== PROBLEM REQUIREMENTS ==
Return the lines below exactly as they appear, please, starting with the first and ending with the one that contains "InSe (Cmcm), relaxed in r2SCAN+D3(BJ)".

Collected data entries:
Relaxed structures: InSe

In InSe, a fraction x of the In atoms was replaced by Al. Every composition used one cell of 16 atoms with 8 of these sites, and the atoms and the lattice relaxed.

InSe (Cmcm), relaxed in r2SCAN+D3(BJ) (VASP):
{"group": "Cmcm", "cell": {"a": 4.023, "b": 6.964, "c": 16.948}, "sites": [["In", "8f", 0, 0.3333, 0.1678], ["Se", "8f", 0, 0.3333, 0.5931]]}

InSe (Cmcm), relaxed in rev-vdW-DF2 (VASP):
{"group": "Cmcm", "cell": {"a": 4.055, "b": 7.019, "c": 16.902}, "sites": [["In", "8f", 0, 0.3333, 0.167], ["Se", "8f", 0, 0.3333, 0.5907]]}

InSe (Cmcm), relaxed in HSE06+D3 (VASP):
{"group": "Cmcm", "cell": {"a": 4.026, "b": 6.975, "c": 17.257}, "sites": [["In", "8f", 0, 0.3333, 0.6692], ["Se", "8f", 0, 0.3334, 0.0968]]}

AlIn7Se8 (Cm), relaxed in rev-vdW-DF2 (VASP):
{"group": "Cm", "cell": {"a": 34.423, "b": 4.01, "c": 6.956, "beta": 101.61}, "sites": [["Al", "2a", 0.0795, 0, 0.4187], ["In", "2a", 0.0865, 0.5, 0.9133], ["In", "2a", 0.1596, 0, 0.4945], ["In", "2a", 0.1694, 0.5, 0.0045], ["In", "2a", 0.3334, 0, 0.9992], ["In", "2a", 0.3339, 0.5, 0.5005], ["In", "2a", 0.4165, 0, 0.0821], ["In", "2a", 0.417, 0.5, 0.5833], ["Se", "2a", 0.0467, 0, 0.7012], ["Se", "2a", 0.0499, 0.5, 0.2286], ["Se", "2a", 0.2019, 0.5, 0.3808], ["Se", "2a", 0.2047, 0, 0.8606], ["Se", "2a", 0.2947, 0.5, 0.1289], ["Se", "2a", 0.2948, 0, 0.627], ["Se", "2a", 0.4556, 0.5, 0.2874], ["Se", "2a", 0.456, 0, 0.7894]]}

Al5In3Se8 (Cm), relaxed in rev-vdW-DF2 (VASP):
{"group": "Cm", "cell": {"a": 33.98, "b": 3.851, "c": 6.682, "beta": 101.31}, "sites": [["Al", "2a", 0.0802, 0.5, 0.246], ["Al", "2a", 0.0883, 0, 0.753], ["Al", "2a", 0.1665, 0, 0.8276], ["Al", "2a", 0.3264, 0, 0.6654], ["Al", "2a", 0.424, 0.5, 0.2633], ["In", "2a", 0.1598, 0.5, 0.3335], ["In", "2a", 0.3432, 0.5, 0.1708], ["In", "2a", 0.4073, 0, 0.7344], ["Se", "2a", 0.0493, 0, 0.389], ["Se", "2a", 0.052, 0.5, 0.8773], ["Se", "2a", 0.1992, 0.5, 0.0232], ["Se", "2a", 0.2027, 0, 0.5467], ["Se", "2a", 0.2973, 0, 0.9656], ["Se", "2a", 0.2974, 0.5, 0.4635], ["Se", "2a", 0.4531, 0, 0.1193], ["Se", "2a", 0.4534, 0.5, 0.6213]]}

Al5In3Se8 (Cm), relaxed in HSE06+D3 (VASP):
{"group": "Cm", "cell": {"a": 34.702, "b": 3.825, "c": 6.643, "beta": 100.98}, "sites": [["Al", "2a", 0.0818, 0.5, 0.2484], ["Al", "2a", 0.0887, 0, 0.7523], ["Al", "2a", 0.1649, 0, 0.825], ["Al", "2a", 0.329, 0, 0.6679], ["Al", "2a", 0.4214, 0.5, 0.2603], ["In", "2a", 0.1594, 0.5, 0.3329], ["In", "2a", 0.3428, 0.5, 0.1717], ["In", "2a", 0.4077, 0, 0.736], ["Se", "2a", 0.0518, 0, 0.3903], ["Se", "2a", 0.0546, 0.5, 0.8811], ["Se", "2a", 0.1963, 0.5, 0.0188], ["Se", "2a", 0.2, 0, 0.5445], ["Se", "2a", 0.2999, 0, 0.9656], ["Se", "2a", 0.3004, 0.5, 0.4701], ["Se", "2a", 0.4502, 0, 0.1194], ["Se", "2a", 0.4508, 0.5, 0.6157]]}

Al3InSe4 (Cm), relaxed in rev-vdW-DF2 (VASP):
{"group": "Cm", "cell": {"a": 33.763, "b": 3.825, "c": 6.628, "beta": 101.14}, "sites": [["Al", "2a", 0.0797, 0, 0.7462], ["Al", "2a", 0.0884, 0.5, 0.2517], ["Al", "2a", 0.1672, 0.5, 0.3259], ["Al", "2a", 0.3302, 0, 0.6654], ["Al", "2a", 0.3383, 0.5, 0.1756], ["Al", "2a", 0.4171, 0.5, 0.2564], ["In", "2a", 0.1598, 0, 0.8337], ["In", "2a", 0.4102, 0, 0.7361], ["Se", "2a", 0.0484, 0.5, 0.8892], ["Se", "2a", 0.0517, 0, 0.3761], ["Se", "2a", 0.2002, 0, 0.5238], ["Se", "2a", 0.2039, 0.5, 0.0445], ["Se", "2a", 0.2987, 0.5, 0.4612], ["Se", "2a", 0.3016, 0, 0.9786], ["Se", "2a", 0.4504, 0, 0.1257], ["Se", "2a", 0.454, 0.5, 0.6097]]}

Al3InSe4 (Cm), relaxed in HSE06+D3 (VASP):
{"group": "Cm", "cell": {"a": 34.484, "b": 3.798, "c": 6.587, "beta": 100.78}, "sites": [["Al", "2a", 0.0815, 0, 0.7489], ["Al", "2a", 0.0889, 0.5, 0.2514], ["Al", "2a", 0.1656, 0.5, 0.3237], ["Al", "2a", 0.3318, 0, 0.6664], ["Al", "2a", 0.3389, 0.5, 0.1774], ["Al", "2a", 0.4156, 0.5, 0.2553], ["In", "2a", 0.1596, 0, 0.8333], ["In", "2a", 0.4099, 0, 0.7355], ["Se", "2a", 0.051, 0.5, 0.8907], ["Se", "2a", 0.0543, 0, 0.3805], ["Se", "2a", 0.1972, 0, 0.5192], ["Se", "2a", 0.2013, 0.5, 0.0429], ["Se", "2a", 0.3012, 0.5, 0.4651], ["Se", "2a", 0.3044, 0, 0.9806], ["Se", "2a", 0.4475, 0, 0.1232], ["Se", "2a", 0.4514, 0.5, 0.606]]}

AlSe (Cmcm), relaxed in r2SCAN+D3(BJ) (VASP):
{"group": "Cmcm", "cell": {"a": 3.741, "b": 6.475, "c": 16.451}, "sites": [["Al", "8f", 0, 0.3334, 0.1719], ["Se", "8f", 0, 0.3332, 0.6026]]}

AlSe (Cmcm), relaxed in rev-vdW-DF2 (VASP):
{"group": "Cmcm", "cell": {"a": 3.764, "b": 6.513, "c": 16.422}, "sites": [["Al", "8f", 0, 0.3334, 0.1715], ["Se", "8f", 0, 0.3331, 0.6002]]}

AlSe (Cmcm), relaxed in HSE06+D3 (VASP):
{"group": "Cmcm", "cell": {"a": 3.735, "b": 6.47, "c": 16.824}, "sites": [["Al", "8f", 0, 0.1667, 0.1736], ["Se", "8f", 0, 0.1666, 0.6057]]}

== ANSWER FOR THIS EXERCISE ==
Relaxed structures: InSe

In InSe, a fraction x of the In atoms was replaced by Al. Every composition used one cell of 16 atoms with 8 of these sites, and the atoms and the lattice relaxed.

InSe (Cmcm), relaxed in r2SCAN+D3(BJ) (VASP):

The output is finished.